Sony HDR-PJ30VE review
Who needs a TV when your camcorder has its own projector?
Mash ups can make anything cool, even camcorders. With the HDR-PJ30, Sony has squeezed a pico projector into the back of flip-out screen, giving you a portable shooter capable of playing back your movies on any white wall you can find.
While the camcorder is capable of shooting an impressive 1080p at 50 frames per second (many rivals will max out at 720p at that framerate or revert to interlaced video), the projector itself is limited to just 640×320 pixels. In a darkened room this turns out to be fine for casual viewing.
Bright prospect?
The size of your image depends purely on the distance between the camcorder and your screen or wall. As you pull back, the image gets bigger but loses brightness. The optimum size is between 20 and 30 inches, beyond which it starts to fade. Focusing is tweaked with a little slider on the top edge of the screen – basic but it works fine.
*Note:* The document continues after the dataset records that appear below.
Measurements on Bi2SeO5 (Aem2) find a = 11.425, b = 16.244, c = 5.487 Å (293 K, diffraction, on the paper's own axes). According to r2SCAN+D3(BJ), α-Bi$_2$SeO$_5$ ((010)-plane biaxial strain: +3%) has an a-axis lattice constant of 11.70 Å, a lattice constant b of 15.94 Å, a c lattice constant of 5.644 Å, a calculated density of 7.281 g cm⁻³, a mean nearest-neighbor separation of 1.927 Å and a minimum distance from Se to its nearest neighbors of 1.701 Å.
According to PBEsol, Hf$_5$Al intermetallic [P$\bar{6}$2m] (remark: without LO-TO splitting) has an ω$_{max}$(Γ) of 263 cm^-1.
At the r2SCAN+D3(BJ) level, C$_{18}$H$_8$N$_4$O$_2$ [C2/m] (-2% [100] uniaxial strain) (remark: doubtful) shows a directionally averaged hole effective mass (harmonic mean) of 1.903 m_0.
At the r2SCAN+rVV10 level, the yttrium copper germanide Y$_3$Cu$_4$Ge$_4$ [Immm] shows a near-Fermi-level density of states (DOS, window half-width ≈ 0.4 eV) of 0.218 states/eV per atom.
At the rev-vdW-DF2 level, ZrSnSSe$_3$ [Cm] ((100)-plane biaxial strain: +1.6%) shows a near-Fermi-level density of states (DOS, window half-width ≈ 0.2 eV) of 0.287 states/eV per atom, a strain energy of 3.976 meV per atom and a mean in-plane stress σ$_∥$ (positive = tensile) of 1.456 GPa.
At the BEEF-vdW level, W$_2$Mo$_2$S$_5$Te$_3$ [P3m1] (-0.8% [11$\bar{2}$0] uniaxial strain) shows a volume per atom of 22 Å3/atom.
At the PET-OMat-S (machine-learned potential) level, CoNi$_2$Sn intermetallic [P4/mmm] (remark: without LO-TO splitting) shows an ω$_{max}$(Γ) of 258 cm^-1.
According to MACE-MPA-0 (machine-learned potential), IrCo$_4$Pt$_2$ intermetallic [R3m] has a formation enthalpy of 0.0 eV/atom.
According to LDA, Ga$_3$B$_5$N$_6$Sb$_2$ [Pm] (using the Al$_3$B$_5$N$_6$Sb$_2$ cell parameters) (remark: doubtful: a control may not isolate what it is meant to, or may not be quite as described) has a near-Fermi-level density of states (DOS, window half-width ≈ 0.4 eV) of 0.131 states/eV per atom.
According to rev-vdW-DF2, the sodium lanthanum titanium oxide NaLaTi$_2$O$_6$ [P4/mmm] ((100) plane strained biaxially by +2%, remaining dimensions unchanged) has a theoretical direct band gap of 2.084 eV.
According to GLLB-SC, BaBiSe2F [P4/nmm] (+1.5% uniaxial strain along [110]) has a conduction-band effective mass of 0.18 m_0.
At the MACE-MPA-0 (machine-learned potential) level, the beryllium mercury zinc sulfide Be$_2$HgZnS$_4$ [Cm] shows a lowest zone-center optical phonon frequency (negative if imaginary) of 41.72 cm^-1.
In the lab, unstrained ScSi (Cmcm) shows a band gap of 0 eV (metallic, no gap). According to WC, CrB-type ScSi ((100)-plane biaxial strain: +1%) has a theoretical band-gap energy of 0.0 eV.
At the r2SCAN+rVV10 level, WPt$_2$Se$_3$Te$_3$ [Cm] (under 4 GPa pressure) shows a volume per atom of 22 Å3/atom.
At the LDA level, the magnesium zinc oxide Mg$_2$ZnO$_3$ [P2$_1$/m] shows a theoretical direct band gap of 2.840 eV.
According to HSE06, 4H-Ge [P63/mmc] has a theoretical band-gap energy of 0.5 eV.
At the PBEsol level, MoWN4 [P-6m2] shows a volume per atom of 9 Å3/atom.
At the PBEsol level, Pb$_2$Cd$_4$Se$_3$Te$_3$ [Cm] (under 3 GPa pressure) shows a volume per atom of 29 Å3/atom.
Experiment gives C4H4GaI3N2 (P-1) a = 7.149, b = 9.399, c = 9.517 Å (single crystal, 123 K, single-crystal X-ray diffraction, on the paper's own axes). According to r2SCAN+D3(BJ), C$_4$H$_4$GaI$_3$N$_2$ [P$\bar{1}$] (under 6 GPa pressure) has an a-axis lattice constant of 6.567 Å, a lattice constant b of 8.626 Å, a c lattice constant of 8.591 Å, a calculated density of 4.209 g cm⁻³, a mean nearest-neighbor separation of 1.479 Å and a minimum distance from N to its nearest neighbors of 1.326 Å.
At the TM level, ScIn4 [P21/m] shows a near-Fermi-level density of states (DOS, window half-width ≈ 0.2 eV) of 0.461 states/eV per atom.
At the r²SCAN level, W$_5$SiN$_6$ [P3m1] shows a formation enthalpy of -0.3 eV/atom.
According to PBEsol, the magnesium iron cobalt carbide Mg$_6$FeCoC$_8$ [P$\bar{1}$] has a volume per atom of 11 Å3/atom.
According to SOGGA, TlSe-type InGaTe$_2$ [I4/mcm] ((100) plane strained biaxially by -3%, remaining dimensions unchanged) has a strain energy of 15.61 meV per atom and a mean in-plane stress σ$_∥$ (positive = tensile) of -3.194 GPa.
At the PBE0@PBE level, the magnesium zinc selenide MgZnSe$_2$ [P3m1] shows a theoretical band-gap energy of 3.4 eV.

Sound from a pair of stereo speakers below the LCD won’t blow you away but is sufficient to replicate the whoops, crashes and wails of your mate riding his bike into a tree, or whatever camcorder calamities you happen to be reviewing at the end of your day.
Shooting options are fairly limited but include the ability to choose from a variety of HD and standard def modes. There’s nothing in the way of effects (not that you’re likely to want to film in pseudo-sepia anyway), but you do get a very effective low-light mode.
Special effects
Experimentalists will be interested in the smooth slow-mo option, which shoots a burst of lower resolution frames at high speed, resulting in a ten-second slow motion clip. There’s also a ‘golf shot’ mode that joins up 22 tall thin frames in a montage saved as single JPG image. Globetrotters might appreciate the geotagging features offered by the inbuilt GPS sensor, and the ability to look up clips with an onscreen map.
Actual, normal video performance is about on par with others at this price point. Image stabilisation is reasonable, colours are realistic and definition is sharp in good light. The autofocus is very quick to react and changes in light (walking from inside to outside for example) are handled without fuss.
You might expect compromises to have been made with the addition of the projector, but at this price there’s really nothing amiss. Perhaps you’d ask for more than the 32GB of internal storage, but with the cost of SD cards falling by the day that’s not a huge issue.